It might seem strange for a company promoting online to caution against claims that digital has killed print when it comes to news, but in the search for tasty and attention-grabbing headlines I do feel the industry overestimates the so-called “death of the newspaper” and the adoption of digital technologies that will potentially replace them.
Whilst digital has major advantages over print in terms of immediacy and depth of content, there are some things that it simply can’t replace in the minds or lives of consumers. We saw a similar story a couple of years ago when it came to the effect of the digital industry on music sales. The predictable “death of the CD” headlines followed and whilst there is little debate that traditional CD sales have been hit hard, the format is by no means extinct.
Nielsen ran a large survey looking at why consumers still planned to buy CDs and reasons included: liking to physically own something (rather than an “abstract” mp3 file), having a physical collection that included the artwork, and being easier to port the music to other areas. For the majority, is there anything as simple as just grabbing a CD from the living room and taking it with you into the car? The industry has always had a tendency to over-estimate people’s technological familiarity and competency.
Of course, CDs are a different media from newspapers, but the themes of physicality, practicality, familiarity, and convenience for the masses are consistent themes.
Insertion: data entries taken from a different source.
Calculated properties

Q: What does WC give for Aurivillius-phase barium bismuth tantalate (I4/mmm)?
A: The computed minimum vertical band gap is 2.446 eV.

Task: estimate the DFT (PBEsol) result for Cu₃BeO₄ (P4̄3m).
Answer: lowest Γ-point phonon frequency excluding acoustic modes (imaginary reported as negative) 55.43 cm^-1

Q: What does WC give for CoNi2Pd (P4/mmm)?
A: The electronic DOS in a window of about ±0.2 eV centered on the Fermi energy is 1.104 states/eV per atom, the mean Fermi speed is 3.104 10⁵ m/s, the spin polarization near E_F is -64.79 %, the maximum site-projected spin moment is 1.784 μ_B, the magneto-crystalline anisotropy energy per atom (positive values indicate an easy axis) is -0.036 meV atom⁻¹ and the MAE per unit volume (positive for easy-axis anisotropy) is -0.499 MJ/m³.

Q: What does DFT (PBEsol) give for Cu₃Ag₂Co₂ (R3m) (pressurized to 3 GPa) (remark: doubtful)?
A: The electronic DOS in a window of about ±0.2 eV centered on the Fermi energy is 0.774 states/eV per atom and the spin polarization near E_F is -60.16 %.

Task: estimate the PET-OMat-S (machine-learned potential) result for TaTi3C2V2 (Pmm2).
Answer: V/N 14.2 Å^3/atom

Q: What does r2SCAN+D3(BJ)-ATM give for Ga₄Se₃S (Cm) (ordered, space group Cm, 44% unlike pairs)?
A: The relative energy vs. the Cm ordering with 39% heteroatomic pairs is -1.394 meV atom⁻¹.

Task: estimate the DFT (PBEsol) result for stannite InMn₂CuSe₄ (+1% uniaxial strain parallel to [110]).
Answer: electron band mass 0.26 mₑ

Q: What does BEEF-vdW give for AgLuS₂ (I4₁md)?
A: The electron band mass is 0.27 mₑ.

Q: What does HSEsol give for ZrNiLa₂O₆ (R3̄) (remark: not the ground state)?
A: The maximum site-projected spin moment is 1.737 μ_B.

Q: What does r2SCAN+rVV10 give for β-lead monoxide (Pbcm) (+2.4% equibiaxial strain in (100))?
A: The V/N is 19.9 Å^3/atom.
Experimentally, unstrained PbO (Pbcm) has a volume of 19.30 Å³/atom (diffraction).

Q: What does AM05 give for AgWSr₂O₆ (C2/m)?
A: The computed electronic band gap is 0.00 eV.

Task: estimate the MACE-MPA-0 (machine-learned potential) result for Ni₅TiSc₄ (P4/mmm).
Answer: lowest Γ-point phonon frequency excluding acoustic modes (imaginary reported as negative) 54.27 cm^-1

Q: What does DFT (PBEsol) give for HgMg2Zn2STe4 (P1) (on the lattice of HgZn2Cd2STe4)?
A: The electron band mass is 0.10 mₑ.

Task: estimate the r2SCAN meta-GGA result for Mn₄VTi (P3̄m1) (in the TiNbMn₄ lattice).
Answer: electronic DOS in a window of about ±0.4 eV centered on the Fermi energy 1.377 states/eV per atom

Q: What does r2SCAN meta-GGA give for CdGaSbS (R3m) (+3% biaxial strain in the (11-20) plane, other dimensions held)?
A: The mean nearest-neighbour distance is 2.518 Å, the shortest Sb nearest-neighbour distance is 2.655 Å and the longest Sb–X distance (X = first-shell neighbor) is 2.862 Å.

Q: What does HSE06 hybrid DFT give for NiRh7Pd2 (C2) (-0.8% biaxial strain in the (001) plane)?
A: The computed electronic band gap is 0.00 eV.

Q: What does MACE-MPA-0 (machine-learned potential) give for Ru₆AgNi (P2/m)?
A: The ΔH_f is 0.24 eV atom⁻¹.

Task: estimate the PET-OMat-S (machine-learned potential) result for Ge₄RuCo₄Ni (P4/mmm).
Answer: Hill shear modulus 28.16 GPa, modulus of elasticity (Hill average) 79.89 GPa, elastic modulus C11 214.3 GPa, elastic modulus C12 155.9 GPa, elastic modulus C13 123.0 GPa and elastic modulus C33 239.7 GPa

Task: estimate the MS1 result for BiTe (bismuth monotelluride) (Fm3̄m).
Answer: ΔH_f -0.06 eV atom⁻¹
As measured, BiTe (P-3m1) has a formation enthalpy of -34 kJ/mol (298 K, EMF of concentration cells).

Task: estimate the BLYP result for SnZnCu₂O₄ (P1̄) (atomic ordering with P1̄ symmetry) (remark: doubtful).
Answer: harmonic mean of the directional hole effective masses 1.629 mₑ

Q: What does r2SCAN meta-GGA give for Al₆CoRh₅ (Cmmm)?
A: The electronic DOS in a window of about ±0.4 eV centered on the Fermi energy is 0.328 states/eV per atom, the Hill shear modulus is 116.8 GPa, the modulus of elasticity (Hill average) is 295.8 GPa, the ν_H is 0.267, the longitudinal sound velocity v_l (polycrystalline) is 6.824 km/s and the isotropic aggregate V_S is 3.850 km/s.

Task: estimate the PET-MAD-S 1.6 (machine-learned potential) result for TiHfP (P6̄2m) (-0.5% uniaxial strain parallel to [112̄0]).
Answer: V/N 16.0 Å^3/atom

Q: What does HISS give for OsN3O3Br (P63mc)?
A: The computed minimum vertical band gap is 2.461 eV.

Q: What does r2SCAN meta-GGA give for NbRb₃O₈ (I4̄2m) (in the K₃NbO₈ lattice)?
A: The lowest Γ-point phonon frequency excluding acoustic modes (imaginary reported as negative) is 55.49 cm^-1, the mean electronic dielectric constant ε_∞ is 2.851, the long-wavelength refractive index n_∞ averaged over polarisation directions is 1.688 and the birefringence (n_e − n_o) is 0.010.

Digital can’t replace the traditional walk to get the morning papers, reading the Sunday papers in bed, or an impulse purchase of a newspaper for a train journey – not everyone has the desire or the access to a portable electronic device at every moment of the day.
Whether it’s habit, touch and feel, familiarity, techno-illiteracy or convenience, a significant chunk of the population will still require a physical version to hold in their hands.